Task directions:
According to the post about teaching C++, what is Arduino's primary language?

I disagree. It's convenient to make linear containers, associative
containers, and fixed structures all use the same implementation in
terms of language design; there's definitely a certain elegance to
that. But those ARE in fact three distinct concepts, and blurring the
distinction between them seems unwise to me.

>> Smart pointers: Smart pointers are beautiful things, but
>> beginner-level C++ won't be doing the kinds of memory management that
>> needs it. This is going to come AFTER iterators, probably.
> Smart pointers? What are pointers?

Then you agree with me! Beginner C++ should be passing things by value
or by reference instead of by pointer as much as possible, and
idiomatic C++ reflects this. (There's a reason that move semantics
were such a big deal in the discussions leading up to C++11; that's
what allows pass-by-value to operate efficiently.)

>> You're right that learning C++ to a level that you can write
>> enterprise-grade software is a long and arduous education, but that
>> doesn't mean that you have to jump in with both feet.
> I guess I don't see the point of teaching C++ except as an elective. If you're a CS/EE major, you need to deal with the metal eventually[1], so you might as well go Python/Lua/Scheme then C then assembly. If you're not a CS/EE major, study Python/numpy and Excel, and run circles around the EEs.

As mentioned upthread, there's no point in teaching C when you could
be teaching C++. C++ can do literally everything C can, and it can do
it with syntax that's much friendlier and much less error-prone. Even
the argument about being better in restricted environments is proven
to not hold water, because Arduino's primary language is C++. (That's
not to say that the C++ STL is suitable for restricted environments.
That's a separate argument.) In fact, learning C before learning C++
I've found tends to HURT your ability to write good C++ until you've
unlearned some habits.

High level language -> C -> assembly is really a pretty bad path
nowadays. The demand for assembly skill is ridiculously small. I'm a
CS major myself, and I've only ever written assembly for the fun of it
on retro systems (and an attempt to write a C++ compiler, which got
aborted due to the instructor vanishing). I've never had demand to
write so much as a single line of assembly code in a professional
context. If you're going to teach assembler in school, you should be
teaching it on a toy model as a didactic tool for understanding the
low-level functioning of the CPU instead of teaching it as an actual
programming language.

Data provided:
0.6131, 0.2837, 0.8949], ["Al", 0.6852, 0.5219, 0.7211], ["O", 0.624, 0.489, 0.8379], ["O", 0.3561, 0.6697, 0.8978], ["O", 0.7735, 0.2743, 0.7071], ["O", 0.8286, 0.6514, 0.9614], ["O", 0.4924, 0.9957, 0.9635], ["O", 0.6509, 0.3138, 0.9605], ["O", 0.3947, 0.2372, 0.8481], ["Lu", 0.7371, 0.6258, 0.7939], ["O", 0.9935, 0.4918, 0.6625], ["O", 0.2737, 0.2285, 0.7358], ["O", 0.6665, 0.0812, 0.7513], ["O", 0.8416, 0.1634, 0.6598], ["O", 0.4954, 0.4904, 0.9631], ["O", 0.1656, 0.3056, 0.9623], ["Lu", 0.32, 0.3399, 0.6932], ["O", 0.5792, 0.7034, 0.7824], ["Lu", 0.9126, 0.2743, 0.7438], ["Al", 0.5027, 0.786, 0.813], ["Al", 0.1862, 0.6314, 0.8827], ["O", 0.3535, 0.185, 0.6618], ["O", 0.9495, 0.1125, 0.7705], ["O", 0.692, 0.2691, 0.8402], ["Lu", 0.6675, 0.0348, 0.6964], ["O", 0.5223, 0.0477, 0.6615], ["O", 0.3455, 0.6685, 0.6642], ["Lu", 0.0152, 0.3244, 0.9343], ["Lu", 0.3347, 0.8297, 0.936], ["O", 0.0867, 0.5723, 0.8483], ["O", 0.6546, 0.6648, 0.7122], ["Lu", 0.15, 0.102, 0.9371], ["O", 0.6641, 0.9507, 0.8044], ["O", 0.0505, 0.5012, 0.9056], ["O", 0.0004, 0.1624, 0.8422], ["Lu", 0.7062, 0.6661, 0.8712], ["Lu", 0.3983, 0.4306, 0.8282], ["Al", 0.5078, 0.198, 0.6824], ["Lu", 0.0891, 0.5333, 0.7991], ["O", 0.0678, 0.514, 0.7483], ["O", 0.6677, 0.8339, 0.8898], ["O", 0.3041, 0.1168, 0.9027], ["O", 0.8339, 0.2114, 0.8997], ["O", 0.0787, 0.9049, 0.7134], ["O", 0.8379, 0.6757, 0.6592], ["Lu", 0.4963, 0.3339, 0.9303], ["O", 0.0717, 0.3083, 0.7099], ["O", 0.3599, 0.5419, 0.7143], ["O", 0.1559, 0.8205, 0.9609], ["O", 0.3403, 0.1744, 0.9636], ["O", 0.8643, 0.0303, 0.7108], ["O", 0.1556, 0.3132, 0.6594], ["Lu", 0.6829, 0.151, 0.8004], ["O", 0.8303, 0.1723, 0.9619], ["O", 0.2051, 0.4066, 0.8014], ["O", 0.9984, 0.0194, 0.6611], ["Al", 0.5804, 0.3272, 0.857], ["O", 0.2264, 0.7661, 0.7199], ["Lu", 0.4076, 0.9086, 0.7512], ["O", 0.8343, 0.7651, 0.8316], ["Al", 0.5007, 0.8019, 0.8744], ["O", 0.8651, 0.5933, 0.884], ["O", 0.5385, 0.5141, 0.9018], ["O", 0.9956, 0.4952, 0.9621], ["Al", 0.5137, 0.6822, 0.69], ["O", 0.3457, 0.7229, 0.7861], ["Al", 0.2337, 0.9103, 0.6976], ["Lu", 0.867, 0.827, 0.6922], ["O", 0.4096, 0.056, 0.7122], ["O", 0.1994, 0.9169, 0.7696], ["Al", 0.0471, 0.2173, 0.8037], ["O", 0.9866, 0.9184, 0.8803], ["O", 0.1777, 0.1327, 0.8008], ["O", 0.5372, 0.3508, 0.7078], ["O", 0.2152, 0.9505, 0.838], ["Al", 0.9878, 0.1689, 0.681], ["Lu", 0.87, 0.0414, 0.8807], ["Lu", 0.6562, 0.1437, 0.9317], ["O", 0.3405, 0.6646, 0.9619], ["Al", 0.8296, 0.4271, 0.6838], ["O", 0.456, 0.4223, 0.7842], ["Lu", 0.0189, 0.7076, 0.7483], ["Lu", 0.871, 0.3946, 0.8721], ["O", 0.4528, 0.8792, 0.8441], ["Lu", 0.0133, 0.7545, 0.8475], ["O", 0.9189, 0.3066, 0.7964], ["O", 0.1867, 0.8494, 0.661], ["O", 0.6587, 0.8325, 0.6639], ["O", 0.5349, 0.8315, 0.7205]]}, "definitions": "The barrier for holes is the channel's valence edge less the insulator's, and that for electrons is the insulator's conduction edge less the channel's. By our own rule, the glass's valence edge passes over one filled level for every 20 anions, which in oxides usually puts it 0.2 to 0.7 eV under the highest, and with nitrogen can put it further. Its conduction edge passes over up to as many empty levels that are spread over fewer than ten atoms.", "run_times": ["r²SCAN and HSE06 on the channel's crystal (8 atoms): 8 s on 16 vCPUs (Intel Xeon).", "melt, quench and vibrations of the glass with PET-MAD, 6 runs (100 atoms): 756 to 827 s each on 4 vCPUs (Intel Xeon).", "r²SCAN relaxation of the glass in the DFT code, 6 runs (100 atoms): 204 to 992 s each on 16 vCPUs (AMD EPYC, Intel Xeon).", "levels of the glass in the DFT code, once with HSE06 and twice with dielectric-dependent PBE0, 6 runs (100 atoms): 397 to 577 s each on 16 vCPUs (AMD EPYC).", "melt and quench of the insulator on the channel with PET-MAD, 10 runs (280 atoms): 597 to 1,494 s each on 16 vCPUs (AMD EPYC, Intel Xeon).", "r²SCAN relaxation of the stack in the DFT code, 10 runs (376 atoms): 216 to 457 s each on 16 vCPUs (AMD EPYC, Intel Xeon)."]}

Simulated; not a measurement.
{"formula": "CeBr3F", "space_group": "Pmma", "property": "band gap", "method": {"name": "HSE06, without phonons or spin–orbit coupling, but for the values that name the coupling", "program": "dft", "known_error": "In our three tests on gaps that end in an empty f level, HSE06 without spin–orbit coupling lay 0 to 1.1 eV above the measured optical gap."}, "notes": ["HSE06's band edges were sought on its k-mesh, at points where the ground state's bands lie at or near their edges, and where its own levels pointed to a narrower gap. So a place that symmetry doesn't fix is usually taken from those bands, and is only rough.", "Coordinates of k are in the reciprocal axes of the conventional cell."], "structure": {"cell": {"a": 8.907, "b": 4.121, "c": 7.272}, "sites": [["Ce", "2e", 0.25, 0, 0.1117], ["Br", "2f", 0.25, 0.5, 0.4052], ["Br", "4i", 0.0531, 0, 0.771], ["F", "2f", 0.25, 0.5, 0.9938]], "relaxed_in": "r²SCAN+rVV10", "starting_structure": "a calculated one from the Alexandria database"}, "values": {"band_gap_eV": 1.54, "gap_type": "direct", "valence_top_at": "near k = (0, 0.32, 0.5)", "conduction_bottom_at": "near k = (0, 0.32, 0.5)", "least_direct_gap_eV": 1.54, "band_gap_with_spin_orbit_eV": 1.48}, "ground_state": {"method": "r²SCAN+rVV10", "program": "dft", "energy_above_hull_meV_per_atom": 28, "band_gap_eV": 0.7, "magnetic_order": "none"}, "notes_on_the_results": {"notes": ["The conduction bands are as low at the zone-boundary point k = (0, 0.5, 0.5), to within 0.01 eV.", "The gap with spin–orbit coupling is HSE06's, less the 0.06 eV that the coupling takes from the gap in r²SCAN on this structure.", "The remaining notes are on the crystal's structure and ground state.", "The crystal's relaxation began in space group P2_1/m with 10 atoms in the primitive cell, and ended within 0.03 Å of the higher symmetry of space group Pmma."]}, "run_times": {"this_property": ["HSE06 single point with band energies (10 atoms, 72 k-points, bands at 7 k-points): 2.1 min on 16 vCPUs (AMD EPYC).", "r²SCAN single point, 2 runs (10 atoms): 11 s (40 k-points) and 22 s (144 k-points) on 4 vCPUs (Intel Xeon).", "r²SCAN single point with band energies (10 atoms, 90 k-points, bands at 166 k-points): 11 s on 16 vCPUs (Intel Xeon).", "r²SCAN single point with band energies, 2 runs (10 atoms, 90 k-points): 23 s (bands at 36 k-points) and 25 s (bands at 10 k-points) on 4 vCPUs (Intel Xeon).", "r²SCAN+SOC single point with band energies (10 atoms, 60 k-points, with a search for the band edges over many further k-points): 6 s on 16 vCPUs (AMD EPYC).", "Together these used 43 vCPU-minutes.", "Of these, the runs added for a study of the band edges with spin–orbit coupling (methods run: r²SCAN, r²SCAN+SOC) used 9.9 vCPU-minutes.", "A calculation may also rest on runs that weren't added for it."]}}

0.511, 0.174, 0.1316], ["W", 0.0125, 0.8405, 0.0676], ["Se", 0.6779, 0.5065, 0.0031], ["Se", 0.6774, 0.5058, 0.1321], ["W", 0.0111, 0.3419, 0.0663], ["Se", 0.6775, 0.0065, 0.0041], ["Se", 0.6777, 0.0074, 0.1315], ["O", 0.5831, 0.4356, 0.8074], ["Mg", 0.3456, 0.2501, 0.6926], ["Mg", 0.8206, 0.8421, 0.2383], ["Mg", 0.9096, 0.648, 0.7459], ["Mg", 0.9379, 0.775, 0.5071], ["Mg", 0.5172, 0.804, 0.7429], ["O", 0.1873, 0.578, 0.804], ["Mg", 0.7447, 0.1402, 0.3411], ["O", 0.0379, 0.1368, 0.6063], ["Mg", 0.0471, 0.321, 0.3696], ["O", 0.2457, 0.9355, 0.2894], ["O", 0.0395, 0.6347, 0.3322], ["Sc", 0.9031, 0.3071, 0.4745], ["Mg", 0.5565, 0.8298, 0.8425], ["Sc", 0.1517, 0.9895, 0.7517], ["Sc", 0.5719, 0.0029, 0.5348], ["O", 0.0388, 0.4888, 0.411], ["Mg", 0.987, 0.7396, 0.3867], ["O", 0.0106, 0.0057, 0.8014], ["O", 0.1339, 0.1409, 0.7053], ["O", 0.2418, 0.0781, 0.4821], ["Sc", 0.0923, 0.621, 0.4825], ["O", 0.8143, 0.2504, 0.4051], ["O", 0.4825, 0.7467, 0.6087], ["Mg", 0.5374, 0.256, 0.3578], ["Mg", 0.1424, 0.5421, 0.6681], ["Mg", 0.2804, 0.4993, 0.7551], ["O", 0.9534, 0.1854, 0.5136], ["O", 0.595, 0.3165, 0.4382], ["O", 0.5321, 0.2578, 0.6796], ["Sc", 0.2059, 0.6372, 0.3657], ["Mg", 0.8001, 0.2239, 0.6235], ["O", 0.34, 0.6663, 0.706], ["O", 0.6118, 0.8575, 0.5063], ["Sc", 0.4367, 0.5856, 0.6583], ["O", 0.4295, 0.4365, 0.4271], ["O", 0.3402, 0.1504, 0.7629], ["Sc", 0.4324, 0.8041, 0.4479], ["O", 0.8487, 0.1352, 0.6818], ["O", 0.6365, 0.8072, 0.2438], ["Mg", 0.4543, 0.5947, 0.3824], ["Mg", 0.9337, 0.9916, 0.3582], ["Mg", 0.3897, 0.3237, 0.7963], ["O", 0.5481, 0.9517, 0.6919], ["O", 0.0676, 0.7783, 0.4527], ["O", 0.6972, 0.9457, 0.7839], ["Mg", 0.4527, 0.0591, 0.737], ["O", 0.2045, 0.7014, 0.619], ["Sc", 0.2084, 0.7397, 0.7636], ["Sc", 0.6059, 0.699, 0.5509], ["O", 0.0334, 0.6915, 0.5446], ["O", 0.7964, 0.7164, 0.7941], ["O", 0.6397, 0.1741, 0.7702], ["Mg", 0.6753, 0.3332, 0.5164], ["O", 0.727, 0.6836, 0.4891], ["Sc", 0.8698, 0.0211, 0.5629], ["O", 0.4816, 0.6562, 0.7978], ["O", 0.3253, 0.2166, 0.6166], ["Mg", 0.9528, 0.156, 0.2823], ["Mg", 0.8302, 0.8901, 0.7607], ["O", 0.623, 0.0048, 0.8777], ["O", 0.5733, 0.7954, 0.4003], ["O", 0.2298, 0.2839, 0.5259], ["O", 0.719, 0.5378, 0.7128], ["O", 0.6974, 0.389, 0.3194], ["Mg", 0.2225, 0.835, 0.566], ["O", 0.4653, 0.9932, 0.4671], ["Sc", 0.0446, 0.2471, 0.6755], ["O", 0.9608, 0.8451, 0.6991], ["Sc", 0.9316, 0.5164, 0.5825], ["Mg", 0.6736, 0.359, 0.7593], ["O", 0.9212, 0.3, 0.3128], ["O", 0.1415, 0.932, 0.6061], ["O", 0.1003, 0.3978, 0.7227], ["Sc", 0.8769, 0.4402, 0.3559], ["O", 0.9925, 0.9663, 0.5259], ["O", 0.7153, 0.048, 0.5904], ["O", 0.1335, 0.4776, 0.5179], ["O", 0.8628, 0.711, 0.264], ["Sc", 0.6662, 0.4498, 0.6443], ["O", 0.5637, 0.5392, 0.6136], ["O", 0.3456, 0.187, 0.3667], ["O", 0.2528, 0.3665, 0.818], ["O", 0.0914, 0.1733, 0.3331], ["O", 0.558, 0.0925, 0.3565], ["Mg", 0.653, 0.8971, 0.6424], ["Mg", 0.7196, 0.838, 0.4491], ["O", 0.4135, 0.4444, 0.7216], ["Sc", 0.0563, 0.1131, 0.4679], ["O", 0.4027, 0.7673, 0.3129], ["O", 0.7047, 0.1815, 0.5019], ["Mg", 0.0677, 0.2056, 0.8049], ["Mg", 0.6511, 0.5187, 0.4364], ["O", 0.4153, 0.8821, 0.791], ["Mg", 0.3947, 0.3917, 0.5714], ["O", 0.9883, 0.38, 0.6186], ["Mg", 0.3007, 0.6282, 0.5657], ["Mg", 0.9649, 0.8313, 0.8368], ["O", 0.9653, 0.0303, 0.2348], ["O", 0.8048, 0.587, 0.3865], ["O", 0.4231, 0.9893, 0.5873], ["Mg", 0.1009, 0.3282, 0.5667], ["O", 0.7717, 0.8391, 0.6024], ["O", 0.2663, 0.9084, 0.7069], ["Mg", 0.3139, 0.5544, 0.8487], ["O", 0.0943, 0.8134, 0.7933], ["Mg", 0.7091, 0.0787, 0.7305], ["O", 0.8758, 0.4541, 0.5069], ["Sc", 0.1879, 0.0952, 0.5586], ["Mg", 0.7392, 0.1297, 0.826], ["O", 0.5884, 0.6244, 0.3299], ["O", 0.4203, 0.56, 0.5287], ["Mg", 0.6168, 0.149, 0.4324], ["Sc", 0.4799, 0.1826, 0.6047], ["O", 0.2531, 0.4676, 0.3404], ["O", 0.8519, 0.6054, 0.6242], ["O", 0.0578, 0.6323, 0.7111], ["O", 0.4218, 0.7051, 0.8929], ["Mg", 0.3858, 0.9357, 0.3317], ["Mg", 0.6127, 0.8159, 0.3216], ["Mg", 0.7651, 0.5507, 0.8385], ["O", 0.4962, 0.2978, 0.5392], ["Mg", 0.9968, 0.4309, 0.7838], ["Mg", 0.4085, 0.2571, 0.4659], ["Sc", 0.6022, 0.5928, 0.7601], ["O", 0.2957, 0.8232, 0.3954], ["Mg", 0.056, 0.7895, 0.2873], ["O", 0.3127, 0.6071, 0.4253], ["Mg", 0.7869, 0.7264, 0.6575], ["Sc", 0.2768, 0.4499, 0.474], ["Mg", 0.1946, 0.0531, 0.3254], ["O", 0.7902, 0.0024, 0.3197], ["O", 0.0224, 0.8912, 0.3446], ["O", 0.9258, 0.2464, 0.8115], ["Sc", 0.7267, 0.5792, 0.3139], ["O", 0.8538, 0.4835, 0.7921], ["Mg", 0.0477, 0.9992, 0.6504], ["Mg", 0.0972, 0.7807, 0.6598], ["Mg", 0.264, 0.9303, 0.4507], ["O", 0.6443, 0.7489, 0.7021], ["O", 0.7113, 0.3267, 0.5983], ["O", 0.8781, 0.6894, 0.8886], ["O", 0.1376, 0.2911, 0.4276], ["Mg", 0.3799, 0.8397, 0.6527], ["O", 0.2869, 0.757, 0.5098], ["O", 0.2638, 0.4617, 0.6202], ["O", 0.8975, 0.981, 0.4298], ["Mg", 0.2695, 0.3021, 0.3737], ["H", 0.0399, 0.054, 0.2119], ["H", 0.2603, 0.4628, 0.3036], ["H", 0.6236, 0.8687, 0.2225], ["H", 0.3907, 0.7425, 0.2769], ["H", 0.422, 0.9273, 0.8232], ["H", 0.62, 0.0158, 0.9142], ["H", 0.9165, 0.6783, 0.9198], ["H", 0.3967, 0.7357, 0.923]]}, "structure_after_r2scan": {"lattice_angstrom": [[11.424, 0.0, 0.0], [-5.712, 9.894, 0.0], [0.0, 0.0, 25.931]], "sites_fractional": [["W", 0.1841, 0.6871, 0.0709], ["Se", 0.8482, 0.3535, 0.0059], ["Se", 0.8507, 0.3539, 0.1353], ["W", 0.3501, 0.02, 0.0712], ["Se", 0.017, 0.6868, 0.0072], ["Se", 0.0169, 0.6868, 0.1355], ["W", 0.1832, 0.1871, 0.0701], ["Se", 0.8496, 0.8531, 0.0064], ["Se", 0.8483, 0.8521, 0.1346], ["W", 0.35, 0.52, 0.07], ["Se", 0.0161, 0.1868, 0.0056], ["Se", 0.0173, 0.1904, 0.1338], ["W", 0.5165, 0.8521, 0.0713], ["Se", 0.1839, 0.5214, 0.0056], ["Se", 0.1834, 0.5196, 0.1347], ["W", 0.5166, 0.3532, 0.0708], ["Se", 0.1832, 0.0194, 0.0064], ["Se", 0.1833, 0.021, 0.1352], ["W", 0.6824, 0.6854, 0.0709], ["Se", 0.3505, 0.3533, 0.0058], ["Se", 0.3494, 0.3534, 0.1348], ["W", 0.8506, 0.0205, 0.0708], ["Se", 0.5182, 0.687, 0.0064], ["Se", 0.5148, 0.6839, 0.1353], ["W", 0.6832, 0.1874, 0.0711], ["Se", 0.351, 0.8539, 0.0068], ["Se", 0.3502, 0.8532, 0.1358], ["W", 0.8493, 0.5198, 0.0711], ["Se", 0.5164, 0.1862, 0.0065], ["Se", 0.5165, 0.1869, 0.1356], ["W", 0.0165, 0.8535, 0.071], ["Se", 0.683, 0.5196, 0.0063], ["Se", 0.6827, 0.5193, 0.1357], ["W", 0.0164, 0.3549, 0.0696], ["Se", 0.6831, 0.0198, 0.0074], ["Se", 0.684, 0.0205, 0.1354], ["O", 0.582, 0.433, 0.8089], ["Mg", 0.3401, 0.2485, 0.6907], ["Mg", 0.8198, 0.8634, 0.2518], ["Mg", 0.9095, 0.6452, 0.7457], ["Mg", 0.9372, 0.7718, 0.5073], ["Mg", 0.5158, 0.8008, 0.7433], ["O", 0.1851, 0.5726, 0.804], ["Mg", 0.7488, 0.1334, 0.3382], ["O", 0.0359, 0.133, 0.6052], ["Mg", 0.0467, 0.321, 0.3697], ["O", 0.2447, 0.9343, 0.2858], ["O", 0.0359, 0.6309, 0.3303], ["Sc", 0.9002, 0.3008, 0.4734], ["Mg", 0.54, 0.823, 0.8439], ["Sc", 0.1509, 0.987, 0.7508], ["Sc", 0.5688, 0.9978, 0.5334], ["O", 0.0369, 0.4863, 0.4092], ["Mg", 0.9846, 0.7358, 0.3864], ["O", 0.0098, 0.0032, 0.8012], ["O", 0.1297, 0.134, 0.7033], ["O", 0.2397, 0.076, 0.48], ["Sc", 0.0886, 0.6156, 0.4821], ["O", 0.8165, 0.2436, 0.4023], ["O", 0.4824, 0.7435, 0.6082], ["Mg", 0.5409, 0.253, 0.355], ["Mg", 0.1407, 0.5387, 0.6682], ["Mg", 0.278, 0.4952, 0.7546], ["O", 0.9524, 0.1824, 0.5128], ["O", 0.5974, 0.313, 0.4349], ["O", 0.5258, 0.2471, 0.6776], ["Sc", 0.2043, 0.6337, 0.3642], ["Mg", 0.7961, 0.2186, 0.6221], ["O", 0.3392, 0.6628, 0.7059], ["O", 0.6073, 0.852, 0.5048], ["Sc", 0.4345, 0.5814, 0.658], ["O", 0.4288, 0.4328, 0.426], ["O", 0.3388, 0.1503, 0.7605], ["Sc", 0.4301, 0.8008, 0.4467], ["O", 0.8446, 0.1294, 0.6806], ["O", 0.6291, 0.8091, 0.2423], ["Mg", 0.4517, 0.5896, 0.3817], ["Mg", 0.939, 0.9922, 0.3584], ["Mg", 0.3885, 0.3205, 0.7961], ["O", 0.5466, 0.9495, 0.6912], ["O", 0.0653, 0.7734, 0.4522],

Written solution:
C++